Reported by: syzkaller

Diff Detail

Repository
rG FreeBSD src repository
Lint
Lint Skipped
Unit
Tests Skipped
Build Status
Buildable 63057
Build 59941: arc lint + arc unit

Event Timeline

markj requested review of this revision.Fri, Mar 21, 2:10 PM
sys/vm/vm_object.c
1614

Stale comment.

sys/vm/vm_page.c
2040–2041

Stale comment.

Modulo the notes about comments by Doug.

This revision is now accepted and ready to land.Sat, Mar 22, 12:45 AM
markj marked 2 inline comments as done.

Rather than passing a flag to vm_page_iter_rename(), have it check whether
the page is valid and use that to decide whether to dirty the page.

Update comments.

This revision now requires review to proceed.Sat, Mar 22, 1:58 AM
This revision is now accepted and ready to land.Sat, Mar 22, 2:02 AM
sys/vm/vm_object.c
1599–1607
sys/vm/vm_page.c
2040–2041
2041–2045

I hope that the comment as I have rewritten it is true. I'm assuming the last sentences is true. If it's not, the patch may introduce a bug.

sys/vm/vm_object.c
1599–1607

I think it is backing pageR and not backing page which is truncated.

sys/vm/vm_page.c
2041–2045

Dirtyness of the page means that its content cannot be discarded, it must be saved to the backing store (swap space, since we move the page into the shadowing object which must be swap object). This is true because the page changes its identity by renaming, so its content cannot be already stored by swap under the new name.

sys/vm/vm_object.c
1599–1607

Right, "pager" there is deliberate. Basically, the store of pages (which I called a "pager" here but maybe there's a clearer term) which backs a VM object may be truncated such that it's smaller than the object. For vnodes, this is handled in vnode_pager_setsize(). There, vm_object_page_remove() will remove and free pages beyond the end of the new object size, but if the page is wired, we merely unmap it and mark it invalid. N.B., One surprising consequence of this behaviour is that it's possible for a VM object to have a resident page with m->pindex > m->object->size.

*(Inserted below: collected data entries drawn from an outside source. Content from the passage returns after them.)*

Simulation summary

## TlI-type tin monosulfide, uniaxial [010] strain of -1.6%
rev-vdW-DF2 results
strong-absorption onset (α = 10 μm⁻¹): 1.247 eV
R at 589 nm: 55.99 %
RI at 589 nm: 5.246
Im(ñ) at 589 nm: 2.944
RI at 193 nm: 0.960
Im(ñ) at 193 nm: 2.038
measured: unstrained SnS (orthorhombic): refractive index 3.6 (single crystal, infrared, extrapolated to zero wavelength, excluding lattice and free-carrier parts, infrared reflection)

## rhombohedral CsIF6 (cesium hexafluoroiodate(V)) [R-3]
DD-r²SCANH results
strong-absorption onset (α = 10 μm⁻¹): 7.815 eV
R at 589 nm: 4.468 %
RI at 589 nm: 1.536
Im(ñ) at 589 nm: 0.000
RI at 193 nm: 1.746
Im(ñ) at 193 nm: 0.000

## Sc2MnTeO8 [Cmmm], spins alternating (110) planes
DFT-r2SCAN results
strong-absorption onset (α = 10 μm⁻¹): 2.898 eV
R at 589 nm: 19.76 %
RI at 589 nm: 2.589
Im(ñ) at 589 nm: 0.156
RI at 193 nm: 2.129
Im(ñ) at 193 nm: 1.141

## tetragonal In2Te3 (indium(III) telluride) [I4_1md]
v2-sregTM results
strong-absorption onset (α = 10 μm⁻¹): 2.376 eV
R at 589 nm: 29.09 %
RI at 589 nm: 3.317
Im(ñ) at 589 nm: 0.276
RI at 193 nm: 1.329
Im(ñ) at 193 nm: 2.062

## trigonal Pb5ZnS3Te3 [P3m1]
DFT-PBEsol results
strong-absorption onset (α = 10 μm⁻¹): 1.152 eV
R at 589 nm: 60.52 %
RI at 589 nm: 5.979
Im(ñ) at 589 nm: 3.446
RI at 193 nm: 1.201
Im(ñ) at 193 nm: 1.830

## hexagonal MoS2 (molybdenum disulfide) [P-6m2]
evGW@r²SCAN results
strong-absorption onset (α = 10 μm⁻¹): 2.490 eV
R at 589 nm: 34.46 %
RI at 589 nm: 3.843
RI at 193 nm: 2.607
Im(ñ) at 193 nm: 2.529
measured: MoS2 (hexagonal, P63/mmc): refractive index 4.7 (at 589 nm, single value for anisotropic crystal)

## triclinic Mg2ZnCdO4 (magnesium zinc cadmium oxide) [P-1]
DFT-PBEsol results
strong-absorption onset (α = 10 μm⁻¹): 3.228 eV
R at 589 nm: 15.01 %
RI at 589 nm: 2.265
Im(ñ) at 589 nm: 0.006
RI at 193 nm: 1.994
Im(ñ) at 193 nm: 0.799

## HgZn5S5Se [P3m1], -1.6% uniaxial strain along [0001]
AM05 results
strong-absorption onset (α = 10 μm⁻¹): 3.007 eV
R at 589 nm: 22.91 %
RI at 589 nm: 2.818
Im(ñ) at 589 nm: 0.211
RI at 193 nm: 2.475
Im(ñ) at 193 nm: 1.833

## rhombohedral Au3NbSe3Te [R3m]
DFT-HSE06 results
strong-absorption onset (α = 10 μm⁻¹): 2.382 eV
R at 589 nm: 29.77 %
RI at 589 nm: 3.399
Im(ñ) at 589 nm: 0.081
RI at 193 nm: 1.581
Im(ñ) at 193 nm: 1.245

## triclinic B7N3Sb2As2 [P1]
DFT-PBEsol results
strong-absorption onset (α = 10 μm⁻¹): 2.422 eV
R at 589 nm: 35.49 %
RI at 589 nm: 3.938
Im(ñ) at 589 nm: 0.178
RI at 193 nm: 2.556
Im(ñ) at 193 nm: 2.753

## orthorhombic BiF3 (bismuth trifluoride) [Cmcm]
r²SCAN+D3(BJ) results
strong-absorption onset (α = 10 μm⁻¹): 5.895 eV
R at 589 nm: 9.491 %
RI at 589 nm: 1.891
Im(ñ) at 589 nm: 0.000
RI at 193 nm: 3.103
Im(ñ) at 193 nm: 0.923
measured: BiF3 (cubic, Fm-3m): refractive index 1.74 (at 589 nm)

## monoclinic ScAlTa2O8 (scandium aluminum tantalum oxide) [P2], using the LuAlTa2O8 cell parameters
DFT-HSE06 results
strong-absorption onset (α = 10 μm⁻¹): 5.727 eV
R at 589 nm: 13.57 %
RI at 589 nm: 2.167
Im(ñ) at 589 nm: 0.000
RI at 193 nm: 3.072
Im(ñ) at 193 nm: 0.962

## alpha-tellurium dioxide [P4_12_12], (001) plane strained biaxially by +3%
DFT-r2SCAN results
strong-absorption onset (α = 10 μm⁻¹): 3.715 eV
R at 589 nm: 16.65 %
RI at 589 nm: 2.379
Im(ñ) at 589 nm: 0.000
measured: unstrained TeO2 (P41212): refractive index 2.27 (at 633 nm)

## orthorhombic SrPbHf2O6 (strontium lead hafnium oxide) [Imm2], (100) plane strained biaxially by +1.5%
DFT-r2SCAN results
strong-absorption onset (α = 10 μm⁻¹): 4.422 eV
R at 589 nm: 15.21 %
RI at 589 nm: 2.278
Im(ñ) at 589 nm: 0.000
RI at 193 nm: 2.566
Im(ñ) at 193 nm: 1.416

## trigonal HfSn4S4Se6 [P3m1]
rev-vdW-DF2 results
strong-absorption onset (α = 10 μm⁻¹): 1.636 eV
R at 589 nm: 38.42 %
RI at 589 nm: 3.928
Im(ñ) at 589 nm: 1.109
RI at 193 nm: 1.447
Im(ñ) at 193 nm: 2.401

## monoclinic PdTeO3 [P2_1/m]
HSE12 results
strong-absorption onset (α = 10 μm⁻¹): 3.837 eV
R at 589 nm: 15.44 %
RI at 589 nm: 2.295
Im(ñ) at 589 nm: 0.000
RI at 193 nm: 2.611
Im(ñ) at 193 nm: 1.571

Removing a wired page from its object there would be incorrect in general: if the page is wired via mlock(2), then the mapping process would have no other means of retrieving the page in order to unwire it, and thus the page would be leaked forever.

I think "invalid map entry" isn't right either. Here "invalid" just refers to a page beyond the end of the VM object/pager.

sys/vm/vm_page.c
2041–2045

The two "notes" are somewhat confusing, as they refer to the caller's responsibilities, not those of vm_page_iter_rename(). I'll try to make the comments a bit clearer, I think they're a bit muddled.

I don't think there's a bug here. If the page is invalid, then it's the responsibility of the code which invalidated it to clear the copy on swap, if any.

This revision now requires review to proceed.Sun, Mar 23, 2:33 AM

Thanks for the clarifications. Looks okay to me.

This revision is now accepted and ready to land.Sun, Mar 23, 4:15 AM
kib added inline comments.
sys/vm/vm_object.c
1606

BTW why not say 'object'?

sys/vm/vm_object.c
1606

Mostly because there is no distinct truncation operation for VM objects, i.e., there's no vm_object_truncate() or so. Indeed, vnode_pager_setsize() sets the object size directly. So, "pager" sounds more natural to me.